“I am a firm believer that the role of academics is to make their knowledge accessible to the public. I cherish the opportunity to research, write, and share knowledge and information that would benefit as many people as possible.”
So wrote a participant in our Communicating Science course, where scientists, professionals, and other academics learn how to contribute their knowledge to Wikipedia. Now, a new round of Wikipedia Fellows are diving into Wikipedia policies, editing, and more.
Scientists recognize the importance of communicating about science to the general public. When scientific information reaches outside of the academy, more people are equipped to make better informed political and behavioral choices. And, as we’ve written about before, Wikipedia is an effective route for communicating with and educating the public. It turns out that not only does the public rely on Wikipedia for science information, but so do scientists! That’s why engaging scholars with scientific backgrounds in Wikipedia editing is so important.

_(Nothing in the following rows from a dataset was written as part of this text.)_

# A fitted model's guesses for materials that may not exist (not calculations)

Formula	Method	Remark	Result
melt-quenched amorphous Sn23.7Si7.1In3O66.2	ML-r2SCAN with HSE06's shift	a learned potential made the glass; this method failed a lab check	predicted Tauc gap energy ET 2.67 eV
amorphous Si68Te32	ML-r2SCAN+rVV10	a learned potential made the glass	elastic modulus (E) 47.9 GPa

# Values estimated by a neural network for real and hypothetical materials (not first-principles results)

formula, space group, theory, max. coupling kt² [%]
MnBeSe2, Pna21, ML-r²SCAN, 0.19
TeMoO6, Amm2, ML-r²SCAN, 0.90
Ag6NbVS8, #36, ML-r²SCAN+rVV10 and r²SCAN, 0.30
Mn2Zn4Ni9SnS6O21, #146, ML-r²SCAN+U and HSE06, 0.45
ZnMnHfO4, #91, ML-r²SCAN+U and HSE06, 0.05
ScAlN2, Pmc21, ML-r²SCAN, 28.74
Te2SO7, Pmn21, ML-r²SCAN+rVV10 and r²SCAN, 16.61
Ta3Ti5As3O13, #109, ML-PBEsol+U, 2.34
AgMg2AlS4, #121, ML-r²SCAN+rVV10 and r²SCAN, 1.59
Sc5Pa5Ti4Si6O40, #119, ML-r²SCAN, 0.19
AsOF, #9, ML-r²SCAN+rVV10 and r²SCAN, 20.77
Ag3TaTe4, #215, ML-r²SCAN+rVV10 and r²SCAN, 0.53
Cd(OH)F, #19, ML-r²SCAN, 0.41
TbNiP, #216, ML-r²SCAN, 1.59
VOF3, P212121, ML-r²SCAN, 1.81
LiCrTiS4, #8, ML-r²SCAN and PBEsol+U, 1.84
CeGe3O8, P1, ML-r²SCAN, 5.41
LaRhTaO6, #149, ML-PBEsol+U, 0.23
CaAs, P-62m, ML-r²SCAN+rVV10 and r²SCAN, 0.03
HgNiSe2, #122, ML-r²SCAN, 0.49
Li3SbS4, Pmn21, ML-r²SCAN, 3.18
NaSm3GeS7, P63, ML-r²SCAN, 13.78
MgHgS2, P-4m2, ML-r²SCAN, 2.50
Mg5Al2Te8, #119, ML-r²SCAN+rVV10 and r²SCAN, 0.34
NaTi2SbO6, #146, ML-r²SCAN and HSE06, 15.61
RaSi6ON8, #44, ML-r²SCAN, 2.06
RbMg(CO3)F, #189, ML-r²SCAN, 0.08
K3VOS3, #36, ML-r²SCAN, 1.37
ordered In0.75Ga0.25P, #215, ML-r²SCAN, 0.00
Tb4NS3Cl3, #186, ML-r²SCAN, 0.17
AgMg2GaTe4, #121, ML-r²SCAN+rVV10 and r²SCAN, 0.21
AgIn3P2Te2, P-4m2, ML-r²SCAN+rVV10 and r²SCAN, 0.07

formula  space group  system  functional  isotopically pure lattice thermal conductivity [W/(m K)]
LuIn(BO3)2  R-3  at 300 K  ML-r²SCAN  10.6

Meet our latest Wikipedia Fellows who will be communicating science topics!
American Chemical Society
Margery Ashmun is a Science Reference Librarian at Drew University with a background in secondary science education and business experience in the chemical industry. She is interested in exploring how (1) to use Wikipedia and its concepts to build information literacy skills, (2) to encourage faculty to explore incorporating wiki-thons to support their curriculum (in some fashion), and (3) to explore how her campus’ digital humanities group could benefit from interacting with Wikipedia. She is interested in contributing to articles related to education, particularly STEM, secondary education, and higher education — and to articles related to aspects of modern business practices.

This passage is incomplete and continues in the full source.